Any particular reason you're adding the battery to the left side and not the right? It's adding a lot of extra cable run and increasing the LHS weight bias.
It’s a turbo car, so the cold pipes are in the way. Unfortunately I can’t do back door on both ends. Originally I was going to put the battery in the trunk , but that seems like a hassle more than anything. Im trying to keep things simple, so this seems like the better set up to me.
I’m just gonna put it in the trunk. I’m thinking of upgrading from the Civic battery (51R) to the Accord (47) battery. Besides being physically bigger and having more CCA’s, is there any other advantage or disadvantage to this ??
I’m just gonna put it in the trunk. I’m thinking of upgrading from the Civic battery (51R) to the Accord (47) battery. Besides being physically bigger and having more CCA’s, is there any other advantage or disadvantage to this ??

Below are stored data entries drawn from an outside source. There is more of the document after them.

Computed values

CsRbAu2 (space group P-62m) by DFT (PBE) → formation energy from the elements -0.29 eV/atom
DFT results

Ag2 Mn1 S4 Sr1 in I$\bar{4}$2m, tetragonal; DFT-r2SCAN; states at the Fermi level per eV per atom of its element (Ag 4d): 0.17; states at the Fermi level per eV per atom of its element (Sr 4d): 0.061; states at the Fermi level per eV per atom of its element (Mn 3d): 0.59; states at the Fermi level per eV per atom of its element (S 3p): 0.44
Co1 F5 Sc1 in C2/c, monoclinic; r2SCAN+U shifted to the HSE06 gap; refractive index at 589 nm (at 4° from c): 1.48; refractive index at 589 nm (along b): 1.53; refractive index at 589 nm (nearly perpendicular to the bc plane): 1.54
{"compound": "orthorhombic SRO", "system": "(101)-oriented surface", "method": "DFT (r2SCAN)", "surface energy σ [J/m²]": 1.33}
{"compound": "F11HK4OSi2", "space_group": "P2_12_12_1, orthorhombic", "system": "(102)-oriented surface", "method": "DFT (r2SCAN)", "surface energy σ [J/m²]": 0.20}
{"compound": "manganese orthosilicate", "space_group": "I-42d, tetragonal", "system": "(110)-oriented surface", "method": "r2SCAN+U", "surface energy σ [J/m²]": 0.98}
{"compound": "Mg3MoO6", "space_group": "R3, rhombohedral", "system": "(10-14)-oriented surface", "method": "DFT (r2SCAN)", "remark": "may be polar", "surface energy σ [J/m²]": 1.18}
{"compound": "AlFe24Si17Ti6", "space_group": "Immm, orthorhombic", "system": "(031)-oriented surface, ISPIN = 1", "method": "DFT (r2SCAN)", "surface energy σ [J/m²]": 3.02}
{"compound": "Co4Si7", "space_group": "R-3m, rhombohedral", "system": "(01-18)-oriented surface, ISPIN = 1", "method": "DFT (r2SCAN)", "surface energy σ [J/m²]": 1.76}
{"compound": "C6CaFe3La2", "space_group": "Amm2, orthorhombic", "system": "(102)-oriented surface", "method": "DFT (r2SCAN)", "surface energy σ [J/m²]": 1.31}
{"compound": "Be2N2O7", "space_group": "Pa-3, cubic", "system": "(110)-oriented surface", "method": "DFT (r2SCAN)", "surface energy σ [J/m²]": 0.15}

Simulation summary

DFT (r2SCAN) predicts that PtAlSi in Cmce has an incompressibility of 170 GPa.

hybrid DFT (HSE06) gives MgHgO2 in R-3m a computed minimum direct energy gap of 3.68 eV and a computed band gap including spin-orbit coupling of 3.10 eV.

hybrid DFT (HSE06) predicts that Cu3POSe3 in Cm has a computed minimum direct energy gap of 1.74 eV, a computed band gap including spin-orbit coupling of 1.39 eV, a mass density of 5.09 g/cm3 and a decomposition energy ΔEd (compound minus competing phases) of 95 meV/atom.

r2SCAN+rVV10 predicts that ordered K1.5Na0.5Mg3SnO6 in C2/m has a total magnetic moment per atom of 0.0 μB per atom.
- MnMgO2 (space group R-3m): r2SCAN+U average volume per atom 10.2 Å³ per atom
- MnSr3O4 (space group Fmmm): r2SCAN+U average volume per atom 16.9 Å³ per atom
- V2MnO7 (space group C2): r2SCAN+U average volume per atom 12.4 Å³ per atom
- Nb2MnO6 (space group R3): r2SCAN+U average volume per atom 12.7 Å³ per atom [observed: Nb2MnO6 (Pbcn): volume = 11.73 Å³/atom (diffraction)]
- MgNaF3 (space group R3c): r2SCAN+U average volume per atom 11.4 Å³ per atom [observed: MgNaF3 (Pnma): volume = 11.29 Å³/atom (300 K, diffraction)]
- Cr2Te2I (space group Pnma): r2SCAN+rVV10 average volume per atom 26.6 Å³ per atom
- CoScH6 (space group R-3m): r2SCAN meta-GGA average volume per atom 6.4 Å³ per atom
- AlMg2CaN3 (space group P6_3/mmc): r2SCAN meta-GGA average volume per atom 12.2 Å³ per atom
- Pt2SrSb2 (space group P4/nmm): r2SCAN+rVV10 average volume per atom 23.1 Å³ per atom
- ZnIn2Se4 (space group P-42m): r2SCAN+rVV10 average volume per atom 26.8 Å³ per atom [observed: ZnIn2Se4 (I-4): volume = 26.60 Å³/atom (diffraction)]
- Mn3Na2S4 (space group Cm): r2SCAN+rVV10 average volume per atom 21.2 Å³ per atom
- MgSn2F6 (space group Pa-3): r2SCAN meta-GGA average volume per atom 18.0 Å³ per atom
- SrAsBr (space group Pnma): DFT (PBE) average volume per atom 28.3 Å³ per atom
- Be2Re (space group Fd-3m): DFT (PBE) average volume per atom 9.8 Å³ per atom
- La4C (space group Pm-3m): r2SCAN meta-GGA average volume per atom 31.1 Å³ per atom
- CrGaRbF4 (space group Cm): r2SCAN+U average volume per atom 18.7 Å³ per atom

{"compound": "La₁₁YAu₁₂Bi₁₆", "space_group": "P4̄, #81", "method": "HSEsol", "mass density [g/cm3]": 11.36, "E_hull (compound itself excluded from the hull) [meV/atom]": 2}
{"compound": "BaIn", "space_group": "R-3m", "method": "r2SCAN+rVV10", "mass density [g/cm3]": 4.64, "E_hull (compound itself excluded from the hull) [meV/atom]": 130, "cohesive energy (E_coh) [eV atom⁻¹]": 2.90, "N(EF) [per eV per atom]": 0.74}
{"compound": "SrCaCuGe3", "space_group": "Fmmm", "method": "r2SCAN+rVV10", "mass density [g/cm3]": 5.06, "E_hull (compound itself excluded from the hull) [meV/atom]": 1, "cohesive energy (E_coh) [eV atom⁻¹]": 4.03, "N(EF) [per eV per atom]": 0.15}
{"compound": "Tm2Mn2Co15", "space_group": "R-3m", "method": "r²SCAN", "mass density [g/cm3]": 9.19, "E_hull (compound itself excluded from the hull) [meV/atom]": 7, "N(EF) [per eV per atom]": 0.59}
{"compound": "LaPtAl4", "space_group": "Cmcm", "method": "r²SCAN", "mass density [g/cm3]": 6.25, "E_hull (compound itself excluded from the hull) [meV/atom]": 33, "cohesive energy (E_coh) [eV atom⁻¹]": 4.79, "N(EF) [per eV per atom]": 0.33}
{"compound": "Ba₄SnRu₃O₁₂", "space_group": "R3̄m, #166", "method": "r²SCAN", "mass density [g/cm3]": 6.91, "E_hull (compound itself excluded from the hull) [meV/atom]": 15, "cohesive energy (E_coh) [eV atom⁻¹]": 5.35}
{"compound": "Co₂₃Rh₂₄AgAs₂₄", "space_group": "Pm, #6", "method": "r²SCAN", "mass density [g/cm3]": 10.12, "E_hull (compound itself excluded from the hull) [meV/atom]": 136, "cohesive energy (E_coh) [eV atom⁻¹]": 4.55, "N(EF) [per eV per atom]": 0.52}
{"compound": "Ruddlesden-Popper Sr3Mo2O7", "space_group": "I4/mmm", "method": "PBEsol", "mass density [g/cm3]": 5.94, "E_hull (compound itself excluded from the hull) [meV/atom]": 3, "N(EF) [per eV per atom]": 0.39}
{"compound": "CsTlO", "space_group": "C2/m, #12", "method": "r²SCAN", "mass density [g/cm3]": 6.83, "E_hull (compound itself excluded from the hull) [meV/atom]": -92, "cohesive energy (E_coh) [eV atom⁻¹]": 2.94}
{"compound": "AuBe4Cd3Sn8P16", "space_group": "I-4", "method": "r²SCAN", "mass density [g/cm3]": 4.69, "E_hull (compound itself excluded from the hull) [meV/atom]": 52, "cohesive energy (E_coh) [eV atom⁻¹]": 3.37, "N(EF) [per eV per atom]": 0.13}
{"compound": "Cu16Ga15MoSe24S8", "space_group": "P1", "method": "r²SCAN", "mass density [g/cm3]": 5.33, "E_hull (compound itself excluded from the hull) [meV/atom]": 40, "cohesive energy (E_coh) [eV atom⁻¹]": 3.61}
{"compound": "In2SnO5", "space_group": "Pnma", "method": "r²SCAN", "mass density [g/cm3]": 7.07, "E_hull (compound itself excluded from the hull) [meV/atom]": 77, "cohesive energy (E_coh) [eV atom⁻¹]": 4.56}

If you run it to the trunk then I'd go 2 gauge from the battery to wherever you put your post, and add some loom to it to make sure it doesn't rub/short anywhere. From the post you can run 4 gauge to your accessories and fuse box. And in this case now you'd definitely want a circuit breaker between the battery and the post, ideally placed somewhere fairly close to the battery. I'm using a 100A breaker in mine.
I doubt you'll see any difference changing the battery, personally I'd stick with the 51R, there are plenty of tray options available for the 51R.
If you run it to the trunk then I'd go 2 gauge from the battery to wherever you put your post, and add some loom to it to make sure it doesn't rub/short anywhere. From the post you can run 4 gauge to your accessories and fuse box. And in this case now you'd definitely want a circuit breaker between the battery and the post, ideally placed somewhere fairly close to the battery. I'm using a 100A breaker in mine.
I doubt you'll see any difference changing the battery, personally I'd stick with the 51R, there are plenty of tray options available for the 51R.
I got this diagram from another post from a few years ago. This is what I'm going to follow. The old diagram had 100 AMP breaker, but after some reading it said to go bigger. So I'm going with the 200 AMP breaker just to be on the safe side. Also price difference isn't much. Where do you have your battery mounted ? I was thinking in the center of the trunk, but I also see people mounting it on the rear trunk passenger side. Luckily the previous owner of my car had a sound system. They had a custom trunk tray made out of wood installed.
I got this diagram from another post from a few years ago. This is what I'm going to follow. The old diagram had 100 AMP breaker, but after some reading it said to go bigger. So I'm going with the 200 AMP breaker just to be on the safe side. Also price difference isn't much. Where do you have your battery mounted ? I was thinking in the center of the trunk, but I also see people mounting it on the rear trunk passenger side. Luckily the previous owner of my car had a sound system. They had a custom trunk tray made out of wood installed.
I have a hatchback and was able to just barely fit the entire 51R battery + tray under the rear spare tire cover, so it's completely obscured in the interior.
200AMP breaker is overkill, go with the 100AMP as that will do it's job better, you want the breaker to flip before you start blowing fuses or shorting out other things. The diagram looks good and is exactly how I have mine setup.
With no inline fuses I run 25mm2(oversized 4awg) cable from battery to one pole on a kill switch, and from the same pole I run 25mm cable to the fuse box. From the other pole I run 25mm2 cable to the starter. By doing this I can remove the key from the kill switch which will disconnect power to the starter without disconnecting power to all other systems. It will be 5 years like this without problems.